My go-to all-purpose answer for those persistent in their efforts to convince me to send the kids to “real school” is this…
“Thank you for your concern. We know you love Cletus and Agnes and want the best for them, as we do. We have decided this is the best way for our family to learn, and the decision is not open for discussion.”
Then offer them some coffee, a glass of wine, or a bus ticket home, whatever will change the conversation to another subject.
Be Not Afraid
My friend and colleague Gary Zimak gives a talk at homeschooling conferences called “Be Not Afraid to Homeschool.” He makes the point that nothing that happens to us on this homeschool journey, good or bad, is unknown to God. We encounter challenges, and sometimes those challenges come to us through our family or close friends.
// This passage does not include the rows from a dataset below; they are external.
Computed values

1. tetragonal zirconium niobium oxide ZrNbO₄ (P-4m2, #115), yttrium atom occupying a zirconium lattice site, 1 out of 4: PET-OMat-S (machine-learned potential) energy of substitution -1.20 eV
2. Au2S3 (Fdd2): PBE+D3 theoretical bandgap energy 0.00 eV
3. Bi₅SbSe₉, freestanding sheet: PET-OMAD-S (machine-learned potential) (remark: doubtful: the cell and its end members may not have kept one structure) ΔE_mix vs. isostructural 2D Sb₂Se₃ and 2D Bi₂Se₃ -1.682 meV/atom
4. CuPt-ordered In₀.₅Ga₀.₅Sb, cadmium atom occupying an indium lattice site, 1 out of 7: PBE energy of substitution 0.40 eV
5. monoclinic ordered Sn₀.₅Si₀.₅O₂ (C2, #5): HSE06 theoretical bandgap energy 4.31 eV
6. trigonal Ru₂IrCo intermetallic (P3m1, #156): r2SCAN mean density of states in a window of roughly ±0.4 eV centred on E_F 0.906 states/eV per atom, spin polarisation in the vicinity of the Fermi level -13.52 %, largest atomic spin magnetic moment 2.100 μ_B
7. tetragonal YCoGa₅ intermetallic (P4/mmm, #123), neutral gallium vacancy defect (12-fold site), simulation box of 28 atoms: r2SCAN mean density of states in a window of roughly ±0.4 eV centred on E_F 0.364 states/eV per atom
8. Ru2GeSi (P21), (100) surface, 4.8 Å film: r2SCAN work function Φ 4.54 eV
9. trigonal ordered NbSe₁.₇₅Te₀.₂₅ (P3m1, #156), neutral tellurium-on-selenium antisite defect (site 2 of 7), 36-atom supercell, elemental reference states: PET-OMat-S (machine-learned potential) (remark: doubtful: it includes the strain energy of another functional's geometry) formation enthalpy 0.75 eV
10. tetragonal niobium vanadium oxide NbVO₄ (I4₁md, #109): PBEsol second-order elastic constant C13 157.0 GPa, second-order elastic constant C33 379.1 GPa, second-order elastic constant C44 108.1 GPa, largest atomic spin magnetic moment 1.285 μ_B, Poisson's ratio from the Hill-averaged bulk and shear moduli 0.302, longitudinal acoustic velocity (polycrystalline average) 8.289 km/s
11. tetragonal GeSi₅ (I-4m2, #119), (1 0 0) facet, 3.9 Å thick hydrogen-passivated film: PBEsol centre-to-centre vertical distance between the film's highest and lowest atoms other than hydrogen 1.944 Å, closest contact distance among atoms other than hydrogen 2.339 Å
12. tetragonal CdTeMoO₆ (P-42₁m, #113), freestanding sheet, 2L: r2SCAN+D3(BJ)-ATM electron affinity χ 4.80 eV
13. trigonal SnGe₂Se₃ (P3m1, #156), (11-20) facet, 4.0 Å thick film: SevenNet-l3i5 (machine-learned potential) E_surf 0.14 J/m^2
14. B31 NiSi, (1 0 0) facet, 5.1 Å thick film: PBE work function Φ 4.88 eV [measured: NiSi (Pnma): work function = 4.84 eV]
15. alpha-quartz GeO₂, (0001) facet, 5.6 Å thick film: LDA ionization energy 8.28 eV
16. hafnium tin selenide Hf₃SnSe₈, freestanding sheet: PBEsol average nearest-neighbor distance 2.665 Å, out-of-plane distance between the outermost atoms 3.165 Å, a 7.488 Å, Sn–neighbour distance averaged over the 6 closest atoms 2.718 Å, Hf–neighbour distance averaged over the 6 closest atoms 2.661 Å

This can be hurtful or make us angry, but a calm knowledge that we are directing our child’s education through prayerful discernment and with an eye, not only toward their temporal success but also toward their eternal salvation, can save many a tense situation.
Consider these words from Seton’s founder and homeschool pioneer Dr. Mary Kay Clark:
“We parents need to have confidence in ourselves, confidence in the graces which God gave us, and confidence from our own life experiences and knowledge. We can know and must demand what is best for our children.”
With this confidence should come the knowledge that the Quiz Masters of the world are merely projecting their fears about their choices onto us to feel better about those choices.
Parents have to decide what is best for their family, and if Auntie Joy sent all her kids to public school, then that is her choice and we should, in the interest of family peace, not criticize; but she should not be allowed to steal your peace or that of your children about your choice to homeschool. Especially at parties!
So stand up for your kids and turn off the Quiz Master. But first, ask her to recite the Gettysburg Address.
After all, if it’s a party, you should have some fun too.
So, do you have any ideas, or experiences to share? How are you dealing with your worst ‘quiz master’?